Resilience in a downturn: The power of financial co-operatives

21 Mar 2013

 

Financial cooperatives have fared better than the investor-owned banks in times of crisis. Savings and credit cooperatives, cooperative banks and credit unions have grown, kept credit flowing especially to small and medium sized enterprises, and remained stable across regions of the world while indirectly creating employment. It is their unique combination of member ownership, control and benefit that is at the heart of their resilience and that provides a series of advantages over its competitors. With financial cooperatives presenting an astonishingly large slice of the global banking market, it is important to better understand the model.
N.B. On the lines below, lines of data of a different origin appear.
Calculated properties

Crystal & Symmetry & System & Method & Result \\
\hline
GaCdZr$_4$ & I422 & -1% uniaxial deformation along [110] & DFT (r2SCAN) & density of states within about 0.2 eV of the Fermi level 1.104 states/eV per atom; energy relative to the unstrained cell 0.697 meV/atom; uniaxial stress, positive in tension -0.745 GPa \\
Al$_5$Ni & P$\bar{3}$m1 & - & hybrid DFT (HSE06) & density of states within about 0.2 eV of the Fermi level 0.306 states/eV per atom \\
In$_5$P$_2$AsN$_2$ & R3m & - & DFT (PBEsol) & density of states within about 0.2 eV of the Fermi level 0.082 states/eV per atom \\
HfTeSe & C2/m & under 4 GPa pressure & HSE06+D3(BJ) & density of states within about 0.2 eV of the Fermi level 0.095 states/eV per atom \\
CoSi & Immm & +3.38% shear strain between [010] and [001] & HISS & density of states within about 0.2 eV of the Fermi level 0.154 states/eV per atom; mean Fermi velocity 6.096 10⁵ m/s; energy relative to the unstrained cell 6.156 meV/atom; shear stress 5.346 GPa \\
CdNi$_6$Ta & P4/mmm & cell parameters taken from TaNi$_6$In & DFT (r2SCAN) & density of states within about 0.2 eV of the Fermi level 0.842 states/eV per atom \\
YZr2N3 & I4/mmm & +1% biaxial strain in the (001) plane & AM05 & density of states within about 0.2 eV of the Fermi level 0.273 states/eV per atom; energy relative to the unstrained cell 3.778 meV/atom; mean in-plane stress, positive in tension 5.125 GPa \\
InCu$_5$ & P$\bar{6}$2m & - & DFT (r2SCAN) & density of states within about 0.2 eV of the Fermi level 0.289 states/eV per atom; Drude plasma energy (mean over directions) 8.112 eV; Drude plasma energy (in the basal plane) 7.687 eV; Drude plasma energy (along c) 8.902 eV; resistivity times mean free path, ρλ (mean over directions) 8.543 10⁻¹⁶ Ω m²; resistivity times mean free path, ρλ (in the basal plane) 9.318 10⁻¹⁶ Ω m² \\
GaZnCa$_2$ & Fm$\bar{3}$m & - & DFT (PBEsol) & density of states within about 0.2 eV of the Fermi level 0.560 states/eV per atom; mean Fermi velocity 6.733 10⁵ m/s; Drude plasma energy (mean over directions) 5.383 eV; resistivity times mean free path, ρλ (mean over directions) 12.70 10⁻¹⁶ Ω m² \\
MoIrAl & Imma & - & hybrid DFT (HSE06) & density of states within about 0.2 eV of the Fermi level 0.555 states/eV per atom \\
Li$_4$Pt$_2$Ba & I4/mmm & cell parameters taken from BaPt$_2$Au$_4$ & DFT (r2SCAN) & density of states within about 0.2 eV of the Fermi level 0.534 states/eV per atom \\
YPdZnGe2 & I-4m2 & - & vdW-DF3-opt2 & density of states within about 0.2 eV of the Fermi level 0.212 states/eV per atom \\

Calculated properties

| Formula | Symmetry | Theory | Rigidity modulus [GPa] | Young's modulus of elasticity [GPa] | Poisson's ratio (μ) | Density [g/cc] | Bulk modulus [GPa] | Universal anisotropy index A^U |
|---|---|---|---|---|---|---|---|---|
| orthorhombic Ba₃Ag₄Ge₄ | Immm | r²SCAN | 25.3 | 65.2 | 0.29 | 6.57 | 51.4 | 0.09 |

This report, written by Johnston Birchall, examines financial cooperatives from their origins in Germany in the 1850s to the global movement they represent today. It reviews the performance of financial cooperatives, looking in particular at the aftermath of the 2007-2008 crisis and the continuing long austerity period. It explains why they have proven to be more resilient pointing to the specificities of the cooperative model of enterprise, and concludes with a review of practical policy options and recommendations for the way governments and development agencies should approach financial cooperatives – not as ‘conduits’ but as partners in the wider aims of business development, insurance against episodic poverty, and decent work.

The report was prepared to highlight the contribution of financial cooperatives to the economic and social stability in countries around the world. It is a contribution to the United Nations International Year of Cooperatives 2012.